3. Calories by Restaurant with Facet Grid

Boxplot of Calories by Restaurant

ggplot(fastfood, aes(x = reorder(restaurant, calories, FUN = median), y = calories, fill = restaurant)) +
  geom_boxplot() +
  labs(title = "Calorie Content by Restaurant", x = "Restaurant", y = "Calories") +
  theme(axis.text.x = element_text(angle = 45, hjust = 1))

Insight

The boxplot reveals that there is considerable variation in calorie content across different restaurants. Some restaurants, like McDonald’s and Burger King, have higher medians and wider interquartile ranges, indicating higher calorie content and more variability in their menu items. Others, like Chick-fil-A, have lower medians and narrower interquartile ranges.

Significance

  • Restaurant Comparison: This visualization helps identify which restaurants tend to offer higher or lower calorie options on average. It highlights variability in menu item calorie content and can be useful for consumers seeking to make healthier choices based on calorie content.

Further Questions

  1. Which specific menu items contribute to the high-calorie ranges at restaurants with wider boxes?

  2. How does calorie variability impact overall menu healthiness across different restaurants?

4.Calories and Total Fat Faceted by Restaurant

Scatter plot matrix

ggplot(fastfood, aes(x = total_fat, y = calories, color = restaurant)) +
  geom_point(alpha = 0.5) +
  facet_wrap(~ restaurant, scales = "free") +
  labs(title = "Scatter Plot of Calories vs. Total Fat by Restaurant", x = "Total Fat (g)", y = "Calories") +
  theme(legend.position = "bottom")

Insight

The scatter plot matrix shows how the relationship between total fat and calories varies across different restaurants. Each restaurant’s plot reveals how items with higher fat content tend to have higher calorie counts, though the strength of this relationship varies. Some restaurants show a clear positive trend, while others have more dispersed data.

Significance

  • Variation in Nutritional Relationships: This matrix allows us to see differences in how total fat and calories correlate across various restaurants.
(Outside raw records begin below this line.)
Simulation summary

Within HSE, Mn2VS4 (space group C2/m) is found to have a mean density of states in a window of roughly ±0.2 eV centred on EF of 0.232 states/eV per atom, a spin polarization ratio near the Fermi energy of 86.63 % and a largest single-site spin moment (m_max) of 3.751 Bohr magnetons.
Within HISS, the (11-20) surface of Nb2WMoC4 (space group P3m1) (5.9 Å film) is found to have a mean density of states in a window of roughly ±0.2 eV centred on EF of 0.383 states/eV per atom.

Calculated properties

In₃AlO₆ (#148) by py-sc-fermi, on r²SCAN's energies with HSE06's band edges => electron chemical potential at 700 K measured from the top of the valence band 1.36 eV, log₁₀ of the hole density p (cm⁻³) at 700 K 11.7
zircon-type tantalum orthoborate by py-sc-fermi, on r²SCAN's energies with HSE06's band edges => electron chemical potential at 700 K measured from the top of the valence band 1.30 eV, log₁₀ of the hole density p (cm⁻³) at 700 K 11.4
DFT results

Crystal & Symmetry & Case & Method & Remark & Result & experiment \\
\hline
hexagonal Cd₃AlTi₁₂P₂ & P6̄, hexagonal & - & PET-OMat-S (machine-learned potential) & - & K0 108 GPa & - \\
trigonal PdNaO₆I & P312, trigonal & - & r2SCANh & - & calculated maximum gap around the Fermi energy 2.999 eV; calculated HOMO-LUMO gap 2.999 eV & - \\
SrAlSiH & - & (11-20) film, about 8 Å thick, with Cl for the outermost H & HISS & - & E_vac − E_CBM 3.48 eV & - \\
tetragonal InBN₂ & I4̄2d, tetragonal & - & DFT-PBEsol & - & ΔEf -0.38 eV per atom & - \\
monoclinic Ta₂NiSe₆ & C2/m, monoclinic & free-standing 2D crystal, layer number N = 1 & HSE06+D3(BJ) & doubtful & work function φ 5.23 eV & - \\
orthorhombic Co₂IrCr & Cmcm, orthorhombic & - & DFT (r2SCAN) & doubtful & mean density of states in a window of roughly ±0.2 eV centred on EF 0.594 states/eV per atom; spin polarisation in the vicinity of the Fermi level -48.94 %; largest local magnetic moment (spin contribution) 2.801 Bohr magnetons & - \\
monoclinic ordered Ba₀.₂₅Sr₀.₇₅CuO₂ & Cm, monoclinic & - & DFT (r2SCAN) & doubtful: it includes the strain energy of another functional's geometry & ΔEf -1.92 eV per atom & - \\
tetragonal Ni₂CoFe₂Mn & P4mm, tetragonal & - & DFT-PBEsol & without LO-TO splitting & top zone-centre optical mode 297 cm⁻¹ & - \\
rhombohedral TiNiLa₂O₆ & R3̄, rhombohedral & - & DFT (r2SCAN) & not the ground state & largest local magnetic moment (spin contribution) 1.661 Bohr magnetons & TiNiLa2O6 (P21/c): ordered moment = 2.05 μB (for Ni, 1.5 K, neutron powder diffraction) \\
(110)-oriented tetragonal SnPb₃Se₃Te surface & P4mm, tetragonal & 12.6 Å thick & HISS & - & E_vac − E_CBM 3.39 eV & - \\
InAl4P4As & Imm2 & (010) surface, 7.9 Å film & HSEsol+SOC & - & calculated minimum direct band gap 1.892 eV & - \\
PtCu2 & - & (001) film, about 11 Å thick, with Fe for the outermost Cu & r2SCAN+SOC & - & magnetization M 0.63 μB/atom & - \\
CaNiO3 & R-3c & - & BEEF-vdW & doubtful: it includes the strain energy of another functional's geometry & ΔEf -1.59 eV per atom & - \\
monoclinic Zn₄Cd₂STeSe₄ & Cm, monoclinic & - & hybrid DFT (HSE06) & - & calculated band gap Eg 1.61 eV & - \\
monoclinic Pt₂MnSe₆ & C2/m, monoclinic & - & r2SCAN+rVV10 & - & ΔEf -0.51 eV per atom & - \\
MoSeTe & - & arsenic-for-tellurium substitution in a sheet, substitution level 1/12 & hybrid DFT (HSE06) & doubtful & work function φ 5.19 eV & - \\
triclinic VHf₂S₃Se₃ & P1, triclinic & neutral sulfur-on-hafnium antisite defect (next to 4 S and 2 Se), 36-atom simulation cell & rVV10 & - & mean density of states in a window of roughly ±0.4 eV centred on EF 0.325 states/eV per atom; spin polarisation in the vicinity of the Fermi level 72.19 %; net spin magnetic moment per cell 4.023 Bohr magnetons; largest local magnetic moment (spin contribution) 1.164 Bohr magnetons & - \\
CrV2MoN4 & P3m1 & - & BEEF-vdW & - & mean density of states in a window of roughly ±0.2 eV centred on EF 0.453 states/eV per atom & - \\
monoclinic Ga₄Ir₂Sr₃ & C2/m, monoclinic & barium-for-strontium substitution (15-fold site), substitution level 1/12 & HISS & - & mean density of states in a window of roughly ±0.4 eV centred on EF 0.447 states/eV per atom & - \\
orthorhombic WSTe & Imm2, orthorhombic & - & r2SCAN+D3(BJ) & - & V/N 21.7 Å³/atom & - \\
NbTi₂Ge₆ & - & (001)-cut slab, ~14 Å thick ({0001} of the parent hexagonal lattice) & HISS & - & work function φ 4.16 eV & - \\
(100)-oriented tetragonal WTaN surface & P4/nmm, tetragonal & 6.1 Å thick & DFT-PBEsol & - & mean density of states in a window of roughly ±0.2 eV centred on EF 0.693 states/eV per atom & - \\
Y3Cu7Zn2 & C2/m & Sc substituting for Y (16-fold site), 1 in 9 & DFT (r2SCAN) & - & a-axis length 8.945 angstrom; lattice constant b 5.160 angstrom; unit-cell edge length c 8.748 angstrom; avg. dopant–NN distance (16 neighbors) 3.045 angstrom; change in average atomic volume -1.008 % & - \\
FeNi6 & R-3 & (10-11) surface, 8.2 Å film & hybrid DFT (HSE06) & - & mean density of states in a window of roughly ±0.2 eV centred on EF 0.214 states/eV per atom; spin polarisation in the vicinity of the Fermi level -13.72 %; largest local magnetic moment (spin contribution) 3.433 Bohr magnetons & - \\
SrCuCl4 & I4/mcm & - & DFT-PBEsol & - & largest local magnetic moment (spin contribution) 0.467 Bohr magnetons & - \\
monoclinic ordered MgBr₀.₅I₁.₅ & Pm, monoclinic & - & PET-MAD-S 1.6+D3(BJ) (machine-learned potential) & - & V/N 32.2 Å³/atom & - \\
PaO2 & Fm-3m & - & MS-PBEl & - & mean density of states in a window of roughly ±0.2 eV centred on EF 0.924 states/eV per atom; average electron speed at the Fermi level 1.924 10⁵ m/s & - \\
orthorhombic ordered CaPb₂Te₀.₅Se₁.₅S & Pmm2, orthorhombic & - & hybrid DFT (HSE06) & - & average distance from S to its 6 nearest neighbors 3.002 angstrom & - \\
cubic K₄H₃F & Pm3̄m, cubic & neutral fluorine-site vacancy, 32-atom simulation cell & DFT-PBEsol & - & net spin magnetic moment per cell 1 Bohr magnetons; largest local magnetic moment (spin contribution) 0.010 Bohr magnetons & - \\
tiemannite (HgSe) & - & calcium-for-mercury substitution, substitution level 1/16 & DFT (r2SCAN) & - & substitutional energy -3.31 eV & - \\
AgSeO3 & P21/m & sheet, 1 layer & rVV10 & - & mean density of states in a window of roughly ±0.2 eV centred on EF 0.632 states/eV per atom & - \\
rhombohedral MnB₂TiO₆ & R3̄, rhombohedral & neutral lithium interstitial, 40-atom simulation cell & PBEsol+U & - & net spin magnetic moment per cell 21 Bohr magnetons; largest local magnetic moment (spin contribution) 4.660 Bohr magnetons & - \\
compound & symmetry & system & method & remark & result \\
\hline
amorphous Ga-Zn oxide (Ga:Zn = 2:1) & - & O atom (bonded to 3 Ga at 1.85 to 1.91 Å), defect-free, quenched sample 1 & DFT (r2SCAN) & such values missed their lab check; a learned potential made the glass & quadrupole coupling C_Q of ¹⁷O 5.13 MHz; field-gradient asymmetry η 0.20 \\
dissociation of adsorbed Co(CH$_{3}$CH(CH$_{2}$)NC(CH$_{3}$)NCH(CH$_{3}$)CH$_{3}$) into Co* and CH$_{3}$CH(CH$_{2}$)NC(CH$_{3}$)NCH(CH$_{3}$)CH$_{3}$* on Co(0001) & - & - & rev-vdW-DF2 & - & Co-N distance in the transition state (breaking bond) 2.79 Å; magnitude of the transition state's imaginary frequency (rigid slab) 47 cm-1; net Bader charge on the adsorbate in the transition state -0.85 e; zero-point correction to the forward barrier -0.07 eV \\
Ru4 cluster adsorbed on clean AlN(10$\bar{1}$0) & - & lowest-energy isomer identified, without surface reaction & DFT (PBEsol) & the same calculation in r2SCAN+rVV10 missed its lab check; a larger cell may hold a lower, longer shape & binding energy per atom against isolated adatoms (positive if bound) 1.32 eV; energy to detach one atom as an isolated adatom 2.61 eV; energy per atom relative to the bulk metal 2.45 eV; binding energy per atom against free atoms (positive if bound) 5.32 eV; energy to split into adsorbed clusters of 2 and 2 atoms 1.71 eV \\
MoF6 adsorbed on Mo(110), with half a layer of O in threefold hollows (2×1) & - & coverage 0.89 per nm², intact & rev-vdW-DF2 & partly dissociated, with a bond stretched by over 18%; at best metastable, as a reacted form is lower in r2SCAN+rVV10; a bond of the surface opens & shortest bond from adsorbate F to surface Mo 2.22 Å \\
precursor complex in the gas-phase ligand metathesis of MoO$_{2}$I$_{2}$ with AlH$_{3}$ giving MoH(O)$_{2}$I and AlH$_{2}$I & - & total electron spin 0 & ωB97X-D3(BJ) & - & entropy at 298 K and 1 bar relative to the separated reactants -154.5 J/(mol K); Mo-Al distance (additional bond between the two reactants) 2.84 Å; Mo-Al Mayer bond order (additional bond between the two reactants) 0.22; O-Al distance (additional bond between the two reactants) 1.91 Å; O-Al Mayer bond order (additional bond between the two reactants) 0.56; total Hirshfeld charge on the first reactant's atoms 0.13 e \\
CH$_{3}$C* → CH$_{2}$C* + H* on Si-terminated TiSi(210) (b < c < a) & - & - & RPBE//rev-vdW-DF2 & - & activation barrier from the adsorbed reactant 0.65 eV \\
methylated a-SiO$_{2}$ (SiOCH model) with 2.8 Si-CH$_{3}$ and 1.4 OH per nm² & - & reaction O-[C3H9Si]* + MoO2Cl2 → O-MoOCl2(O[C3H9Si])* at a full inhibitor layer of (dimethylamino)trimethylsilane (bound by SiMe3(NMe2) + H* → SiC3H9* + C2H7N; 0.7 per nm²), 10 Pa gas pressure, 1.45 nm² cell & transition-state theory on ωB97M-V//r²SCAN+rVV10 & not checked against measurements; one patch of a glass that a learned potential made; the product can fall back, so it assumes a further step that takes 1 s; the slab may have a lower form; with estimated vibrations & log10 of the net rate per site in s⁻¹, ignoring competing reactions (250 °C) -12.5; log10 of the net rate per site in s⁻¹, ignoring competing reactions (400 °C) -11.4; log10 of the net rate per site in s⁻¹, ignoring competing reactions (550 °C) -12.1 \\
beta-trisilicon tetranitride & P6$_{3}$/m, #176 & As$_\text{N}$ defect, at the N site with 3 Si neighbors (average distance 1.73 Å), spin moment 0 μB in the +2 charge state and 1 μB in the +1 charge state & HISS & one charge is never the lowest (negative U); such barriers missed their lab check, and real ones can be far lower & Marcus capture barrier (electron capture at charge +2) 1.10 eV \\
3C-carborundum & - & Va$_\text{Si}$ defect, spin magnetic moments of 0 and 1 μB in charge states 0 and -1, respectively, metastable in charge state -1 & HISS & the spin is unsure; may be a broken-symmetry spin state; such values missed their lab check & emission width at 0 K (hole capture at charge -1) 0.41 eV \\
gas-phase reaction e + CF$_{3}$Cl → CF$_{2}$Cl + F⁺ + 2e & - & - & B2GP-PLYP-D3(BJ)//ωB97X-D3(BJ) & this method's mean absolute error is over its lab check's limit & thermochemical threshold energy at 0 K 22.49 eV \\
bare Pnma-NiSi(010) (shortest cell edge along b) & - & surface Si atom (bonded to 4 Ni and Si, and to Sn of the adsorbate; 0.1 Å above the adsorbate-free surface's top heavy atom) beside reacted SnCl4 (split into Cl2Sn (on Ni and Si) and 2 × Cl (on Si)), coverage 0.89 × 10¹⁴ cm⁻² & r²SCAN ΔSCF on r²SCAN+rVV10 geometries & its lab check passed, but had no case like this; the thin slab distorts; the surface is metastable, as it has a lower form; other products may be lower & core-level Si 2p3/2 binding energy (from the Fermi level, calibrated to one measured line) 98.87 eV; core-level Si 2p3/2 binding-energy shift (relative to the substrate's own line) -0.70 eV; initial-state part of the Si 2p3/2 shift (relative to the substrate's own line) -0.54 eV; final-state (screening) part of the Si 2p3/2 shift (relative to the substrate's own line) -0.16 eV \\
aminated (001) surface of monoclinic HfO$_{2}$ with bridging NH$_{2}$ and OH densities of 3.8 and 3.8 nm⁻², respectively & - & reaction O-H* + SiMe3(NMe2) → O-SiMe3* + HNMe2 (SiMe3(NMe2) = (dimethylamino)trimethylsilane), 1.06 nm² periodic slab model & r²SCAN+rVV10 & this method missed its lab check on barriers; a lower path may exist; the slab has a lower form & activation barrier (from the adsorbed state) 2.17 eV; transition-state energy (relative to the separated reactants) 1.45 eV \\
rupture of the Ti–O linkage of Ti(OH)$_{3}$–OSi(OH)$_{3}$ (a molecular model of titanium silicate) on reaction with H$_{3}$PO$_{4}$ in water & - & with 3 extra explicit water molecules and 1 M etchant, route where the new group first attaches to the metal & LC-ωPBE-D3(BJ)/SMD//B3LYP-D4 & this method missed its lab check; the change with temperature is unreliable; the metal has fewer neighbors than in many solids, so may react far more easily than its film; the metal may hold too few waters; ωB97M-V's barriers on metals are below measured ones; forms with a further bridge, which can be much lower, were left out & log10 of the Eyring rate per bond in s⁻¹ (80 °C, 1 mol/L of etchant) 6.1; log10 of the Eyring rate per bond in s⁻¹ (160 °C, 1 mol/L of etchant) 7.4 \\
amorphous Ga-Zn mixed oxide with a molar Ga-to-Zn ratio of 5:1 & - & Ga atom (bonded to 4 O; 3.87 Å from the defect) (the higher in coupling of 2 such) at an O vacancy holding one H (charge -1; as H on metal; the missing O was bonded to 3 Ga; nearest metals Ga at 1.6 Å, Ga at 1.8 Å, Ga at 2.1 Å, Ga at 3.4 Å and Ga at 3.4 Å) & HSE06 on r²SCAN geometries & such values missed their lab check; a learned potential made the glass; metals trap two of the electrons, and in HSE06 such forms are almost never as stable as charge +1 & quadrupole coupling C_Q of ⁷¹Ga 13.6 MHz \\
Br⁻ + SiFCl⁺ ion-pair channel of gas-phase SiFClBr under electron impact & - & - & r²SCAN-D4//ωB97X-D3(BJ) & not checked against measurements & thermochemical threshold energy at 0 K 8.90 eV \\
In$_{2}$O$_{3}$ (Ia-3) at a substitutional Sn doping level of 1.9×10²¹/cm³ (6.25% of In positions) & - & neutral dopants periodically arranged on sites of symmetry -3 with 6-fold oxygen coordination, undoped lattice constants from r2SCAN, SOC omitted & DFT (r2SCAN) & the same calculation in HSE06 missed its lab check; another form is close in energy, and other methods may prefer it & calculated change in the band gap (undoped host with as many electrons in jellium) -0.041 eV; rise of the absorption edge (undoped host with as many electrons in jellium) 1.685 eV; optical effective mass (undoped host with as many electrons in jellium) 0.462 m_e; unscreened plasma energy (undoped host with as many electrons in jellium) 2.39 eV \\
underdense amorphous InGaZnO$_{4}$ of density 5.24 g/cm³ & - & In atom (bonded to 6 O; 2.60 Å from the defect) at an O vacancy holding two H (charge +2; as one H on metal and a hydroxyl; the missing O was bonded to 2 Ga and 2 Zn; nearest metals Ga at 1.8 Å, Ga at 1.9 Å, Zn at 2.6 Å, Zn at 3.4 Å and Zn at 3.6 Å) & LAK on r²SCAN geometries & such values missed their lab check, which had only other elements; a learned potential made the glass; includes a lasting rearrangement of the glass & quadrupole coupling C_Q of ¹¹⁵In -170 MHz \\
m-HfO$_{2}$ (001) slab in vacuum (P21/c, 6 cation layers) & - & 2×1 cell, bare, doped with 2 Gd for Hf and 1 O vacancy per 53 Å² cell, dopants in the outermost cation layer & PBEsol on r²SCAN+rVV10 geometries & the same calculation in r2SCAN+rVV10 missed its lab check; includes a lasting rearrangement of the host; the doped film is only metastable with the dopants in the middle & segregation energy from the film's middle (negative if favorable) -1.115 eV per Gd \\
the gas-phase ion-pair formation e⁻ + AsH2(NHMe) → AsH2⁻ + NHMe⁺ (rearranged) + e⁻ & - & - & ωB97M-V//ωB97X-D3(BJ) & not checked against measurements & thermochemical threshold energy at 0 K 7.24 eV \\
B3 aluminium phosphide & - & In$_\text{Al}$ defect, Δμ$_{i}$ = 0 for all elements, relative to the elemental phases & hybrid DFT (HSE06) & not checked against measurements & formation energy with Fermi level in mid gap 0.92 eV; most stable charge with Fermi level in mid gap 0.00 e; formation energy with Fermi level at valence band top (charge 0) 0.92 eV \\
rhombohedral Ni3Se2 & R32 & r2SCAN structure & HSE06 + Boltzmann transport with a constant mean free path & the same calculation in r2SCAN missed its lab check & apparent carrier density from the size of the mean Hall coefficient at 295 K 4.10 ×10²² cm⁻³; Hall mobility at 295 K per nm of mean free path 0.944 cm²/(V s) \\
solid Ni(C4H11NO)(acac)2 (C4H11NO has SMILES CN(C)CCO) & - & crystalline molecular solid, P$\bar{1}$ symmetry, primitive-cell Z = 2 & rev-vdW-DF2 & this method missed its lab check on differences between like compounds; melting and decomposition are ignored; this method overstates metal-organics' vapor pressures, on average over tenfold; this functional's sublimation energies depend on the pseudopotentials & log10 of the vapor pressure in Pa (25 °C) -6.3; log10 of the vapor pressure in Pa (125 °C) 0.1; log10 of the vapor pressure in Pa (175 °C) 2.3; log10 of the vapor pressure in Pa (225 °C) 3.9; sublimation temperature at a vapor pressure of 1 Torr 445 K \\
product complex of the gas-phase silylation Mo(CH2CHCH2)Cp(CO)2 + SiH4 → Mo(SiH3)Cp(CO)2 + CH3CHCH2 & - & total electron spin 0 & ωB97X-D3(BJ) & - & entropy at 298 K and 1 bar relative to the separated reactants -148.0 J/(mol K); C-Si distance (shorter additional bond between the two reactants) 2.51 Å; C-Si Mayer bond order (shorter additional bond between the two reactants) 0.19; C-Si distance (longer additional bond between the two reactants) 2.72 Å; C-Si Mayer bond order (longer additional bond between the two reactants) 0.16; total Hirshfeld charge on the first reactant's atoms 0.10 e \\
surface step Si$_{2}$H$_{6}$* + F* → SiH$_{3}$SiH$_{2}$* + HF* on the (110) face of tungsten & - & - & rev-vdW-DF2 & not checked against measurements; an adsorbate has partly split & reaction energy (each species adsorbed separately) 1.32 eV \\
aqueous cleavage of the Si-F bond of Si(OSiH3)2(OH)-F (a cluster model of fluorinated SiO2) by water & - & microsolvated by 3 additional waters, in pure water, associative channel & ωB97M-V/SMD//B3LYP-D4 & this method missed its lab check; the change with temperature is unreliable & Gibbs energy barrier at 80 °C (largest rise from the reactants or any minimum reached first) 75.2 kJ/mol; log10 of the Eyring rate per bond in s⁻¹ (80 °C, in pure water) 1.7; Gibbs energy barrier at 160 °C (largest rise from the reactants or any minimum reached first) 90.7 kJ/mol; log10 of the Eyring rate per bond in s⁻¹ (160 °C, in pure water) 2.0 \\
gas-phase DI channel e⁻ + ZnCl$_{2}$(NH$_{3}$) → 2e⁻ + ZnCl(NH$_{3}$)⁺ + Cl & - & - & B2GP-PLYP-D3(BJ)//ωB97X-D3(BJ) & not checked against measurements & thermochemical threshold energy at 0 K 10.67 eV \\
a-In–Ga–Zn–O with cation ratio In:Ga:Zn = 3:1:1 & - & O atom (bonded to 2 In and 1 Ga at 1.89 to 2.24 Å), pristine, quenched model 1 & DFT (r2SCAN) & such values missed their lab check; a learned potential made the glass & quadrupole coupling C_Q of ¹⁷O 3.93 MHz; field-gradient asymmetry η 0.38 \\
Al(CH$_{3}$)$_{3}$Br surface species on an Al$_{3}$Ta(110) slab with aluminum termination & - & - & rev-vdW-DF2 & - & net Bader charge on the adsorbate -0.86 e; work function change on adsorption (one adsorbate per 1.4 nm²) 0.61 eV; highest harmonic wavenumber of the adsorbate 3019 cm-1 \\
gaseous FeMe & - & name: methyliron & ωB97X-D3(BJ) & - & Hirshfeld charge on the Fe atom 0.18 e; Hirshfeld charge on the methyl ligand -0.18 e; Hirshfeld spin population on the Fe atom 2.97; Hirshfeld spin population on the methyl ligand 0.03 \\
pristine RuAl(110) & - & surface Ru atom (bonded to 6 Al and 4 Ru, and to S of the adsorbate; 0.1 Å above the adsorbate-free surface's top heavy atom) beside reacted MeSH (split into CH3S (on Ru) and H (on Ru)), coverage 1.00 × 10¹⁴ cm⁻² & r²SCAN ΔSCF on r²SCAN+rVV10 geometries & its lab check passed, but had no case like this; its calibration, in a metal, may not carry over; other products may be lower & core-level Ru 3d5/2 binding energy (from the Fermi level, calibrated to one measured line) 279.00 eV \\
gaseous Zr(MeCp)2Me(OMe) & - & name: methoxo(methyl)bis(methylcyclopentadienyl)zirconium & ωB97M-V//ωB97X-D3(BJ) & the ion is at best metastable & Zr 4d share of the extra electron's orbital in the relaxed anion 64 %; C 2p share of the extra electron's orbital in the relaxed anion 25 %; share of the extra electron's orbital in the relaxed anion that lies outside the free atoms' occupied shells 5 %; root-mean-square radius of the extra electron's orbital in the relaxed anion 2.0 Å \\
tetragonal zirconium oxide & - & Zn$_\text{Zr}$ defect, Δμ$_{i}$ = 0 for all elements, relative to the elemental phases & r²SCAN with HSE06 band edges & not checked against measurements & formation energy with Fermi level in mid gap 7.22 eV; most stable charge with Fermi level in mid gap -2 e \\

Simulation summary

crystal, space group, functional, volume [Å³ per atom], experiment
cubic LiVRhGa, F-43m, DFT-r2SCAN, 13.0, -
LaRu3Ga2, P6/mmm, DFT-r2SCAN, 17.6, -
triclinic C6H9Br2IN2, P-1, r2SCAN+rVV10, 12.7, "volume 13.57 Å³/atom (293 K, diffraction)"
rhombohedral Cs2Rb2BeAs2, R-3m, r2SCAN+rVV10, 40.0, -
orthorhombic CsLi2Br3, Pbcn, r2SCAN+rVV10, 30.0, -
triclinic RbNa2MnBr6, P1, r2SCAN+U+rVV10, 30.8, -
C12H8CuN4O2, P21, r2SCAN+rVV10, 10.5, -
triclinic C14H16N8O4Pt, P-1, r2SCAN+rVV10, 9.9, "volume 10.41 Å³/atom (150 K, diffraction)"
WPdPt14, P4/mmm, DFT-r2SCAN, 15.2, -
tetragonal La2PdAu3Al4, P-4m2, DFT-r2SCAN, 20.5, -
orthorhombic Sr2NiCu3, Fmmm, DFT-r2SCAN, 21.4, -
rhombohedral Li3EuMnN3, R-3, DFT-r2SCAN, 11.2, -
Calculated properties

Q: What does HSE06 on r2SCAN geometries give for a Ga atom (bonded to 5 O; to 4 O without the defect; 2.65 Å from the defect) at interstitial H (charge -1; as a hydroxyl; nearest metals Ga at 2.6 Å, Zn at 2.6 Å, Ga at 2.7 Å, Zn at 2.7 Å and In at 3.0 Å) in amorphous InGaZnO4 quenched at 270 K/ps (remark: such values missed their lab check; a learned potential made the glass; it may ionize in a larger cell; metals trap two of the electrons, and in HSE06 such forms are almost never as stable as charge +1; includes a lasting rearrangement of the glass; the sign means little, as η is near 1)?
A: The quadrupole interaction constant C_Q of the ⁷¹Ga nucleus is 9.9 MHz.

Simulation summary

Within r2SCAN, O7 Sn11 Ti3 (P2<sub>1</sub>) (element: Sn) is found to have a span of ¹¹⁹Sn chemical isomer shifts among the tin sites of 0.39 mm/s and a ¹¹⁹Sn Mössbauer quadrupole splitting ΔE<sub>Q</sub> of 1.37 mm/s.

DFT results

DFT-r2SCAN run on tetragonal CuBO2 [I-42d] finished: Cu 3d orbital occupancy per atom = 9.9, Cu 3d-band center vs. VBM (occupied states) = -0.99 eV, B 2p orbital occupancy per atom = 1.1, B 2p-band center vs. VBM (occupied states) = -9.09 eV, O 2p orbital occupancy per atom = 4.8, O 2p-band center vs. VBM (occupied states) = -6.55 eV
DFT-r2SCAN run on tetragonal La2YPt4Ga3 [P-4m2] finished: La 5d orbital occupancy per atom = 2.0, occupied La 5d band center relative to the Fermi level = -2.66 eV, La 4f orbital occupancy per atom = 0.2, occupied La 4f band center relative to the Fermi level = -2.20 eV, Y 4d orbital occupancy per atom = 2.1, occupied Y 4d band center relative to the Fermi level = -2.69 eV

It highlights which restaurants have more consistent or variable relationships between fat and calorie content, providing insights into their menu composition.

Further Questions

  1. Are there significant differences in the fat-to-calorie relationship between restaurants with high and low average calorie content?

  2. Which types of menu items (e.g., burgers, sides) drive the observed patterns in fat and calorie relationships?